A splash of red caught my eye. As I moved to investigate, I tried to recall whether the museum had displayed any bright red rattlesnakes.
Shielded under a low-hanging cluster of juniper branches and nearly hidden in tall grass, a flower about a foot high bore a single stunning cylindrical bloom with a color between fire and blood. The triangular petals were shaped like a lotus, but folded like a Grecian urn. Against the dark green of the juniper and the scorched greyish tan of the earth, the red beacon flared in the sunlight.
Delighted to find the bloom hidden in brush hidden in juniper hidden in Nowhere, I took a photo so I would remember. Now I’ve forgotten the photo, but the memory is clear. I don’t know the name of the flower. Yet, if I knew the name, would the flower would remain so clear in my memory?
I kept thinking of the line from Elegy in a Country Churchyard by Thomas Gray (as quoted in Bull Durham, my favorite baseball movie, also starring Kevin Costner):
“Full many a flower is born to blush unseen,
And waste its sweetness on the desert air.”

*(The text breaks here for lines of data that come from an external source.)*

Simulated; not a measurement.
{"formula": "Cs2HgSnCl6", "space_group": "Fm-3m", "property": "Bader charges", "method": {"name": "r²SCAN+rVV10, with Bader's analysis of the density", "program": "our DFT code", "known_error": "In our tests on over 100 crystals, our DFT code's and VASP's mean charges of an element differed by 0.01 e in the median, and by about 0.3 e at most, in perchlorates, where our DFT code's match a calculation with all the electrons."}, "notes": ["A Bader charge is not an oxidation state: in a salt it's usually smaller, and in an alloy it also counts how the atoms share the space.", "Our own script averages the atoms' charges, and gives any maximum of the density on a bond between two like atoms of a non-metal or metalloid to those atoms.", "The values leave out spin–orbit coupling."], "caution": "The crystal's structure or ground state is in some doubt; see the notes after the results.", "values": {"mean_charges_e": {"Cs": 0.89, "Hg": 0.9, "Sn": 1.39, "Cl": -0.68}, "mean_basin_volumes_Å3": {"Cs": 39.8, "Hg": 19.6, "Sn": 19.8, "Cl": 32.3}}, "structure": {"cell": {"a": 10.781}, "sites": [["Cs", "8c", 0.25, 0.25, 0.25], ["Hg", "4a", 0, 0, 0], ["Sn", "4b", 0.5, 0.5, 0.5], ["Cl", "24e", 0.2466, 0, 0]], "relaxed_in": "r²SCAN+rVV10", "starting_structure": "a calculated one from the Alexandria database"}, "ground_state": {"method": "r²SCAN+rVV10", "program": "our DFT code", "energy_above_hull_meV_per_atom": 88, "magnetic_order": "none"}, "notes_on_the_results": {"notes": ["The remaining notes are on the crystal's structure and ground state.", "At its size, the gap in r²SCAN+rVV10 is typically 20 to 40% too narrow, by our tests, and can be under half the real one."]}, "run_times": {"this_property": ["Our DFT code, r²SCAN+rVV10 single point with Bader charges (10 atoms, 5×5×5 k-mesh): 19 s on 4 vCPUs (Intel Xeon)."]}}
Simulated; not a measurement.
{"formula": "C5H11Cl2O3V", "space_group": "P-1", "property": "band gap", "method": {"name": "HSE06, without phonons or spin–orbit coupling, but for the values that name the coupling", "program": "dft", "known_error": ""}, "notes": ["HSE06's band edges were sought on its k-mesh, at points where the ground state's bands lie at or near their edges, and where its own levels pointed to a narrower gap. So a place that symmetry doesn't fix is usually taken from those bands, and is only rough.", "Coordinates of k are in the reciprocal axes of the conventional cell."], "caution": "The crystal's structure or ground state is in some doubt; see the notes after the results.", "structure": {"cell": {"a": 6.989, "b": 7.36, "c": 9.348, "alpha": 71.86, "beta": 81.4, "gamma": 76.87}, "sites": [["V", "2i", 0.1842, 0.0282, 0.3261], ["H", "2i", 0.0442, 0.6022, 0.1959], ["H", "2i", 0.1071, 0.571, 0.3814], ["H", "2i", 0.196, 0.9177, -0.001], ["H", "2i", 0.2455, 0.2656, 0.6002], ["H", "2i", 0.2648, 0.191, 0.7997], ["H", "2i", 0.303, 0.6849, 0.9771], ["H", "2i", 0.2996, 0.0135, 0.6996], ["H", "2i", 0.3899, 0.4522, 0.8074], ["H", "2i", 0.4573, 0.8414, 0.9867], ["H", "2i", 0.4297, 0.4064, 0.2085], ["H", "2i", 0.4703, 0.469, 0.3677], ["C", "2i", 0.1049, 0.6674, 0.2651], ["C", "2i", 0.2188, 0.1554, 0.7068], ["C", "2i", 0.3172, 0.7942, 0.0294], ["C", "2i", 0.3098, 0.7042, 0.1998], ["C", "2i", 0.4651, 0.5209, 0.2453], ["O", "2i", 0.0134, 0.1469, 0.7353], ["O", "2i", 0.3312, 0.117, 0.3835], ["O", "2i", 0.35, 0.8447, 0.2644], ["Cl", "2i", 0.1244, 0.2551, 0.1045], ["Cl", "2i", 0.1245, 0.8016, 0.5764]], "relaxed_in": "r²SCAN+rVV10", "starting_structure": "a measured one from the Crystallography Open Database"}, "values": {"band_gap_eV": 3.54, "gap_type": "direct", "valence_top_at": "near k = (0.47, 0.25, 0.15)", "conduction_bottom_at": "near k = (0.47, 0.25, 0.15)", "least_direct_gap_eV": 3.54, "band_gap_with_spin_orbit_eV": 3.54}, "ground_state": {"method": "r²SCAN+rVV10", "program": "dft", "energy_above_hull_meV_per_atom": 144, "band_gap_eV": 2.31, "magnetic_order": "none"}, "notes_on_the_results": {"notes": ["The conduction bands are as low at a point near k = (0.29, 0.25, −0.01), to within 0.01 eV.", "Spin–orbit coupling doesn't change the gap in r²SCAN on this structure, and so is taken not to change HSE06's.", "The remaining notes are on the crystal's structure and ground state.", "The crystal's relaxation moved far from the starting structure.", "Its volume ends 6% smaller and its cell's c ends 9% shorter than in the measured structure from which it began. The calculation leaves out thermal and zero-point expansion."]}, "run_times": {"this_property": ["HSE06 single point with band energies (44 atoms, 24 k-points, bands at 7 k-points): 20 s on 32 vCPUs (Intel Xeon).", "r²SCAN single point, 2 runs (44 atoms): 8 s (100 k-points) and 10 s (24 k-points) on 16 vCPUs.", "r²SCAN single point with band energies, 3 runs (44 atoms, 24 k-points): from 5 s (bands at 15 k-points) to 22 s (bands at 92 k-points) on 16 vCPUs, summing to 42 s.", "r²SCAN+SOC single point with band energies (44 atoms, 24 k-points, with a search for the band edges over many further k-points): 24 s on 16 vCPUs (Intel Xeon).", "Together these used 33 vCPU-minutes.", "Of these, the runs added for a study of the band edges with spin–orbit coupling (methods run: r²SCAN, r²SCAN+SOC) used 22 vCPU-minutes.", "A calculation may also rest on runs that weren't added for it."]}}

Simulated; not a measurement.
{"formula": "Pb2TiF8", "space_group": "C2/m", "property": "electric field gradients and quadrupole couplings", "method": {"name": "r²SCAN", "program": "dft", "known_error": "In our tests on 74 crystals, 83 quadrupole couplings of various elements lay typically 10% from the measured ones, and within 25% four times in five, though small ones can be far off."}, "notes": ["The gradients are for atoms at rest. Vzz is the tensor's principal value of largest size. A coupling is the size of eQVzz/h, for the isotope's tabulated quadrupole moment Q (Stone, IAEA, INDC(NDS)-0833, 2021). A site's number counts its element's sites in the structure's order.", "Spin–orbit coupling is left out, which can move the gradients at and beside Pb. In our tests it moved some heavy elements' by next to nothing, and Bi's in Bi₂Se₃ by over half.", "We haven't compared a gradient at Pb with measurement, so the known error doesn't cover it.", "The remaining notes are on the crystal's structure and ground state.", "The gap of a halide in r²SCAN is typically 25 to 35% too narrow, by our tests."], "caution": "Some of these results are doubtful; see the notes after them.", "values": {"sites": {"Pb": {"Vzz_1e21_V_per_m2": 15.8, "asymmetry": 0.89}, "Ti": {"Vzz_1e21_V_per_m2": -4.26, "asymmetry": 0.04, "Vzz_axis": "towards a neighbouring F", "isotope": "49Ti", "quadrupole_coupling_size_MHz": 25.5, "highest_NQR_line_MHz": 5.45}, "F1": {"Vzz_1e21_V_per_m2": 5.58, "asymmetry": 0.1}, "F2": {"Vzz_1e21_V_per_m2": -4.56, "asymmetry": 0.46}, "F3": {"Vzz_1e21_V_per_m2": 6.5, "asymmetry": 0.59}}}, "structure": {"cell": {"a": 10.327, "b": 7.559, "c": 4.768, "beta": 109.07}, "sites": [["Pb", "4i", 0.3416, 0, 0.6532], ["Ti", "2a", 0, 0, 0], ["F", "4i", 0.1171, 0, 0.7805], ["F", "4i", 0.417, 0, 0.1854], ["F", "8j", 0.1119, 0.176, 0.2459]], "relaxed_in": "r²SCAN", "starting_structure": "a calculated one from the Alexandria database"}, "ground_state": {"method": "r²SCAN", "program": "dft", "energy_above_hull_meV_per_atom": 0, "magnetic_order": "none"}, "notes_on_the_results": {"notes": ["Where the asymmetry is near 1, Vzz's sign and axis say little."]}, "run_times": {"this_property": ["r²SCAN single point with electric field gradients (11 atoms, 224 k-points): 10 s on 4 vCPUs (AMD EPYC)."]}}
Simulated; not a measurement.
{"formula": "SrBr2·H2O", "space_group": "Pnma", "property": "a calculation that gave no result", "of": {"calculation": "Bader's analysis"}, "method": {"name": "Bader's analysis, for the crystal as relaxed in r²SCAN", "program": "dft"}, "notes": ["The remaining notes are on the crystal's structure and ground state.", "The gap in r²SCAN is typically 20 to 30% too narrow, by our tests."], "structure": {"cell": {"a": 11.464, "b": 4.31, "c": 9.227}, "sites": [["Sr", "4c", 0.19, 0.25, 0.1141], ["O", "4c", 0.1745, 0.25, 0.6127], ["H", "4c", 0.1188, 0.25, 0.6922], ["H", "4c", 0.126, 0.25, 0.5264], ["Br", "4c", 0.3847, 0.25, 0.848], ["Br", "4c", 0.3985, 0.25, 0.3848]], "relaxed_in": "r²SCAN", "starting_structure": "a calculated one from the Materials Project"}, "ground_state": {"method": "r²SCAN", "program": "dft", "energy_above_hull_meV_per_atom": 0, "magnetic_order": "none"}, "notes_on_the_results": {"notes": ["The DFT code has no result, since this run didn't finish."]}, "run_times": {"this_calculation": ["r²SCAN single point with Bader charges, stopped by an error, 3 runs (24 atoms, 80 k-points): 2.1 to 2.6 min each on 16 vCPUs (AMD EPYC), summing to 6.8 min."]}}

Emerson, in his poem The Rhodora, offers a similar if slightly more encouraging message:
“Rhodora! if the sages ask thee why
This charm is wasted on the earth and sky,
Tell them, dear, that, if eyes were made for seeing,
Then beauty is its own excuse for Being;
Why thou wert there, O rival of the rose!
I never thought to ask; I never knew;
But in my simple ignorance suppose
The self-same power that brought me there, brought you.”
In the oval heart of the grove, crisp juniper breath wiped the sweat from my brow. Surrounded in cool green, red beacon blazing, I sat in lotus position and admired the desert flower and inhaled the chill juniper air and imagined poetry and deserts and flowers and baseball until I stood, collected the sweetness, and walked up the trail.
It was just as many steps up as it was down.